**Work to be completed:** According to the text on negative board experiences, what did the Chair tell the writer while the writer was still chewing the last mouthful of dinner?

**Selected passage:**

Board Members are People Too
I’ve had a pretty average start to my board year. However, I’ve now reached a point where I can talk about my experiences and lessons learnt without the emotion. My experiences have led me to some sort of enlightenment (well, for me anyway). Unfortunately the path was painful.
I’m sharing the two negative board experiences I’ve had so far this year and the lessons that you can take away from them in the hope that you can avoid these situations in the future.
1. Having the rug pulled out from underneath me
I totally didn’t see this coming. What started out as any other board gathering in the lead up to a meeting quickly turned upside-down as our dinner plates were being cleared.
As I was still chewing my last mouthful of dinner, the Chair was informing me that ‘the board’ was not going to reappoint me for another term. I was about to ask if they were joking when, at that moment, a fellow board member informed me that ‘this happens all the time with appointed directors’.
My stomach dropped and I immediately felt like my dinner was about to do an encore. To say I was shocked was an understatement.
Where it went wrong
I don’t take issue with not being reappointed. It was a very logical move based on business requirements. I would have made the same decision; however, it quickly became clear to me that the group who made this decision wasn’t ‘the board’ at all as I wasn’t included in these conversations. And the conversation around current director skill set and business needs was never had around the board table.
Furthermore, the conversation about my position on the board had occurred as I was sitting in another state far from home. Why let me travel all that way only to tell me I wasn’t on the board anymore (and expect me to be able to sit through the board meeting the next day)? And why have this conversation in front of half of the board during a meal?
The lessons that you can take from this experience can be viewed from two perspectives – the board, and the director in question (me in this case).
For the board
Conversations around director terms, succession, and business requirements should be ongoing. At the very least between the Chair and each board director, and – for really progressive boards – the board as a whole (usually at board meetings). I actually sit on a board where this happens, so it is possible.
No one should ever be in a situation where they “all of a sudden” find out that their term is up and they’re out because “the board” is requiring a different skill set due to business needs. It is extremely uncomfortable and embarrassing to be told you are no longer wanted, particularly when you least expect it.

**Dataset content:**
| Formula | Case | Theory | Remark | Result |
|---|---|---|---|---|
| gas-phase reaction SeH(NCO) → Se + HNCO | - | CCSD(T)//PBE0-D3(BJ) | not checked against measurements; the products need a change of spin | single-step enthalpy barrier at 298 K 175.7 kJ mol⁻¹ |
| amorphous ZrF4 | reaction Zr* + 4 F* + CH4(g) → Zr vacancy + ZrF3(CH3)(g) + HF(g) at a top Zr atom (originally bonded to 6 F), 1.39 nm² cell | r2SCAN+rVV10 | this method missed its lab check on which materials etch; one site of one small amorphous model | net reaction energy per atom removed 5.36 eV |
| boron-doped TiO2 anatase (2 B in place of titanium and 1 vacant oxygen site in 8 formula units) | energetically preferred among sampled configurations, mechanically free, P1 structure | HSE06 on r2SCAN+rVV10 geometries | not checked against measurements; the anatase cell is probably only metastable | calculated bandgap energy 3.72 eV |
| amorphous SiO2 with 4.1 OH groups/nm² | C atom (in C4H13N2Si; bonded to 3 H and N; one of 4 alike) of the adsorbed product of the step O-H* + SiH(NMe2)3 → O-SiH(NMe2)2* + HNMe2, adsorbed at an areal density of 0.69/nm² | PBEsol ΔSCF on r2SCAN+rVV10 geometries | not checked against measurements; one small patch, and a learned potential made the glass; the surface is metastable, as it has a lower form; the product may have lower forms | C 1s binding energy shift with respect to C bound to 3 H and one N in gaseous tris(dimethylamino)silane 0.14 eV |
| the reaction N(CH3)2* + N2H4* → HN(CH3)2* + NH2NH* on N/Ti-terminated TiN(100) | - | harmonic transition-state theory on RPBE//rev-vdW-DF2 | a lower minimum than the products' lies just after the saddle | log10 of the reverse rate constant in s⁻¹ at 300 °C, per site at unit coverages 11.2 |
| initially bare Ge(100), with buckled dimers (p(2×2)), after adsorbing 7.8 F per nm² | reaction 1/2 F2(g) → F(surface), 1.28 nm² cell | RPBE//r2SCAN+rVV10 | r2SCAN+rVV10 missed its lab check on metals; a rebuilt layer, which a real surface needn't reach | cumulative average reaction energy up to this coverage, starting from zero -3.20 eV; incremental reaction energy, averaged from 6.2 per nm² up to this coverage -2.87 eV |
| Cu2O(100) with a bridging OH density of 5.6 nm⁻², as a model of the native oxide on Cu | reaction [C2H5O]* + Hf(NMe2)4 → NMe2* + [C2H5O]Hf(NMe2)3 (Hf(NMe2)4 = tetrakis(dimethylamido)hafnium) at a full inhibitor layer of ethanol (bound by EtOH + OH* → C2H5O* + H2O; 5.6 per nm²), 1.43 nm² surface unit cell | rev-vdW-DF2//r2SCAN+rVV10 | not checked against measurements; in the adsorbed product the ligand only bridges to the surface | ΔE_r for forming the adsorbed products from the non-interacting reactants 1.50 eV |
| O-loss channel forming RhF⁻ in DEA to gaseous RhOF | - | CCSD(T)//ωB97X-D3(BJ) | not checked against measurements; some of this molecule's thresholds have a large triples correction; a ground state's spin is unsure | thermodynamic threshold (T = 0 K) 2.95 eV |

Simulation summary

PET-MAD-S 1.6 (machine-learned potential) gives SnGe4C [#156] an elastic constant C44 of 34.54 GPa.

DFT-PBEsol predicts that SrZrO3 [#127] has an elastic constant C44 of 90.44 GPa, a Poisson's ratio (Hill) of 0.246, a polycrystalline longitudinal sound velocity of 7.177 km s⁻¹, a transverse wave speed cT in a polycrystalline solid of 4.165 km s⁻¹ and an elastic Debye temperature θD of 573.9 K. In experiments on SrZrO3 (Pnma), the Poisson's ratio is 0.25.

PET-OMat-S (machine-learned potential) gives Ga2AlP2Sb [#156] an elastic constant C44 of 31.87 GPa, a Poisson's ratio (Hill) of 0.258, a HV (empirical estimate) of 5.429 GPa, a polycrystalline longitudinal sound velocity of 5.184 km s⁻¹, a transverse wave speed cT in a polycrystalline solid of 2.962 km s⁻¹ and an elastic Debye temperature θD of 341.4 K.

EAM (force field) gives Ag2Al5 [#166] an elastic constant C44 of 25.96 GPa, a Poisson's ratio (Hill) of 0.355, a polycrystalline longitudinal sound velocity of 5.001 km s⁻¹, a transverse wave speed cT in a polycrystalline solid of 2.370 km s⁻¹ and an elastic Debye temperature θD of 310.8 K.

MACE-MPA-0 (machine-learned potential) gives HfMoC [#156] an elastic constant C44 of 21.93 GPa, a Poisson's ratio (Hill) of 0.382, a polycrystalline longitudinal sound velocity of 4.966 km s⁻¹, a transverse wave speed cT in a polycrystalline solid of 2.172 km s⁻¹ and an elastic Debye temperature θD of 305.5 K.

SevenNet-0 (machine-learned potential) gives CdAl4 [#166] an elastic constant C44 of 7.23 GPa.

MACE-MPA-0 (machine-learned potential) gives Sr4Pt3AuAs4 [#194] an elastic constant C44 of 28.29 GPa, a highest Γ-point phonon frequency of the simulation cell of 195.7 cm-1 and a mixing energy relative to SrPtAs and SrAuAs in the P63/mmc structure of -0.762 meV atom⁻¹.

MACE-MPA-0 (machine-learned potential) predicts that HfTa2C3 [P-3m1] has an elastic constant C44 of 246.6 GPa, a Poisson's ratio (Hill) of 0.235, a polycrystalline longitudinal sound velocity of 6.886 km s⁻¹, a transverse wave speed cT in a polycrystalline solid of 4.054 km s⁻¹ and an elastic Debye temperature θD of 592.1 K.

PET-OMat-S+D3(BJ) (machine-learned potential) predicts that InGa2AlS6 [#146] has an elastic constant C44 of 20.83 GPa, a highest Γ-point phonon frequency of the simulation cell of 375.6 cm-1, a mixing energy relative to Ga3AlS6 and In3AlS6 in the R3 structure of 6.917 meV atom⁻¹, a Poisson's ratio (Hill) of 0.348, a polycrystalline longitudinal sound velocity of 5.510 km s⁻¹ and a transverse wave speed cT in a polycrystalline solid of 2.663 km s⁻¹.

PET-MAD-S 1.6 (machine-learned potential) gives PdAu2Cu3Sn6 [#146] an elastic constant C44 of 34.01 GPa, a highest Γ-point phonon frequency of the simulation cell of 215.2 cm-1, a mixing energy relative to AuCuSn2 and PdCuSn2 in the R3 structure of -5.838 meV atom⁻¹, a Poisson's ratio (Hill) of 0.365, a polycrystalline longitudinal sound velocity of 3.527 km s⁻¹ and a transverse wave speed cT in a polycrystalline solid of 1.628 km s⁻¹.

SevenNet-0 (machine-learned potential) predicts that WSiC2 [P3m1] has an elastic constant C44 of 37.17 GPa.

PET-MAD-S 1.6+D3(BJ) (machine-learned potential) predicts that BiSbSTe2 [#160] has an elastic constant C44 of 19.76 GPa.

DFT-r2SCAN gives defect chalcopyrite CdIn2Se4 an elastic constant C44 of 23.01 GPa.

MACE-MPA-0 (machine-learned potential) gives SrHfZn2 [#123] an elastic constant C44 of 33.62 GPa, a Poisson's ratio (Hill) of 0.235, a polycrystalline longitudinal sound velocity of 3.571 km s⁻¹, a transverse wave speed cT in a polycrystalline solid of 2.102 km s⁻¹ and an elastic Debye temperature θD of 244.5 K.

PET-OMAD-S (machine-learned potential) gives PbSnSSe [#160] an elastic constant C44 of 44.65 GPa, a Poisson's ratio (Hill) of 0.298, a polycrystalline longitudinal sound velocity of 3.497 km s⁻¹, a transverse wave speed cT in a polycrystalline solid of 1.877 km s⁻¹ and an elastic Debye temperature θD of 210.7 K.

DFT-PBE gives chalcopyrite CuInSe2 [#122] an elastic constant C44 of 30.53 GPa, a Poisson's ratio (Hill) of 0.321, a polycrystalline longitudinal sound velocity of 3.871 km s⁻¹, a transverse wave speed cT in a polycrystalline solid of 1.986 km s⁻¹ and an elastic Debye temperature θD of 225.3 K. As measured, it has a Poisson's ratio of 0.35 (polycrystal, 295 K, from pulse-echo speeds of sound), a longitudinal speed of sound of 3.77 km/s (diamond-like, literature experiment), a transverse speed of sound of 2.1 km/s (diamond-like, literature experiment) and a Debye temperature of 222 K (calorimetric, low-temperature heat capacity).

MACE-MPA-0 (machine-learned potential) predicts that RuCo2Ni2 [R-3m] has an elastic constant C44 of 101.4 GPa and a Poisson's ratio (Hill) of 0.283.

DFT-PBEsol predicts that Pb3S2Se [#164] has an elastic constant C44 of 50.29 GPa, a Poisson's ratio (Hill) of 0.266, a polycrystalline longitudinal sound velocity of 3.550 km s⁻¹, a transverse wave speed cT in a polycrystalline solid of 2.003 km s⁻¹ and an elastic Debye temperature θD of 222.7 K.

PET-MAD-S 1.6 (machine-learned potential) predicts that Si4C3Sn [#156] has an elastic constant C44 of 88.70 GPa and a highest Γ-point phonon frequency of the simulation cell of 821.9 cm-1.

MACE-MPA-0 (machine-learned potential) gives NaLiTaNbO6 [R3] an elastic constant C44 of 47.61 GPa, a highest Γ-point phonon frequency of the simulation cell of 896.1 cm-1, a mixing energy relative to NaLiTa2O6 and NaLiNb2O6 in the R3 structure of -0.747 meV atom⁻¹, a Poisson's ratio (Hill) of 0.259, a polycrystalline longitudinal sound velocity of 5.561 km s⁻¹ and a transverse wave speed cT in a polycrystalline solid of 3.173 km s⁻¹.

PET-OMat-S (machine-learned potential) predicts that IrCoNiAl3 [#99] has an elastic constant C44 of 121.7 GPa and a Poisson's ratio (Hill) of 0.281.

EAM (force field) gives CoNiCu2 [#119] an elastic constant C44 of 102.9 GPa, a Poisson's ratio (Hill) of 0.298, a polycrystalline longitudinal sound velocity of 5.145 km s⁻¹, a transverse wave speed cT in a polycrystalline solid of 2.760 km s⁻¹ and an elastic Debye temperature θD of 408.0 K.

PET-MAD-S 1.6 (machine-learned potential) gives SnCuPF [#123] an elastic constant C44 of 18.69 GPa and a Poisson's ratio (Hill) of 0.292.

PET-MAD-S 1.6 (machine-learned potential) predicts that TiSiC2 [R3m] has an elastic constant C44 of 65.44 GPa, a Poisson's ratio (Hill) of 0.271, a polycrystalline longitudinal sound velocity of 9.370 km s⁻¹, a transverse wave speed cT in a polycrystalline solid of 5.254 km s⁻¹ and an elastic Debye temperature θD of 767.5 K.

DFT (LDA) gives chalcopyrite AgGaTe2 an elastic constant C44 of 25.88 GPa, a Poisson's ratio (Hill) of 0.353, a polycrystalline longitudinal sound velocity of 3.671 km s⁻¹, a transverse wave speed cT in a polycrystalline solid of 1.750 km s⁻¹ and an elastic Debye temperature θD of 190.3 K. Experimentally, it has a longitudinal speed of sound of 2.99 km/s and a Debye temperature of 212 K (chalcopyrite).

SevenNet-l3i5 (machine-learned potential) predicts that CoAgAs2 [#164] has an elastic constant C44 of 16.62 GPa, a Poisson's ratio (Hill) of 0.423, a polycrystalline longitudinal sound velocity of 3.977 km s⁻¹, a transverse wave speed cT in a polycrystalline solid of 1.455 km s⁻¹ and an elastic Debye temperature θD of 190.1 K.

PET-OMat-S (machine-learned potential) gives CdSiAs2 [#160] an elastic constant C44 of 22.31 GPa, a Poisson's ratio (Hill) of 0.370, a polycrystalline longitudinal sound velocity of 3.860 km s⁻¹, a transverse wave speed cT in a polycrystalline solid of 1.753 km s⁻¹ and an elastic Debye temperature θD of 199.3 K.

PET-OMat-S (machine-learned potential) predicts that NiAl7 [P-6m2] has an elastic constant C44 of 1.74 GPa and a Poisson's ratio (Hill) of 0.440.

PET-OMat-S (machine-learned potential) predicts that Al2NP [#160] has an elastic constant C44 of 55.27 GPa.

PET-OMAD-S (machine-learned potential) predicts that Au2CuSn3 [#167] has an elastic constant C44 of 28.21 GPa.

DFT-r2SCAN gives bcc Fe [#229] an elastic constant C44 of 95.85 GPa, a largest local magnetic moment (spin contribution) of 2.707 μB, a Poisson's ratio (Hill) of 0.340, a polycrystalline longitudinal sound velocity of 5.746 km s⁻¹, a transverse wave speed cT in a polycrystalline solid of 2.828 km s⁻¹ and an elastic Debye temperature θD of 416.1 K. In experiments on it, the C44 is 116 GPa (α (ferrite), single crystal), the ordered moment is 2.2 μB (for Fe, by neutron scattering), the Poisson's ratio is 0.293 (293 K), the longitudinal speed of sound is 5.85 km/s (plate (bulk) velocity), the transverse speed of sound is 3.325 km/s (298 K) and the Debye temperature is 470 K (α (bcc), ferromagnetic).

MACE-MPA-0 (machine-learned potential) predicts that Ga3PAsSb [#156] has an elastic constant C44 of 27.96 GPa, a Poisson's ratio (Hill) of 0.280, a HV (empirical estimate) of 4.569 GPa, a polycrystalline longitudinal sound velocity of 4.492 km s⁻¹, a transverse wave speed cT in a polycrystalline solid of 2.482 km s⁻¹ and an elastic Debye temperature θD of 283.0 K.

**Reply:** That "the board" was not going to reappoint the writer for another term.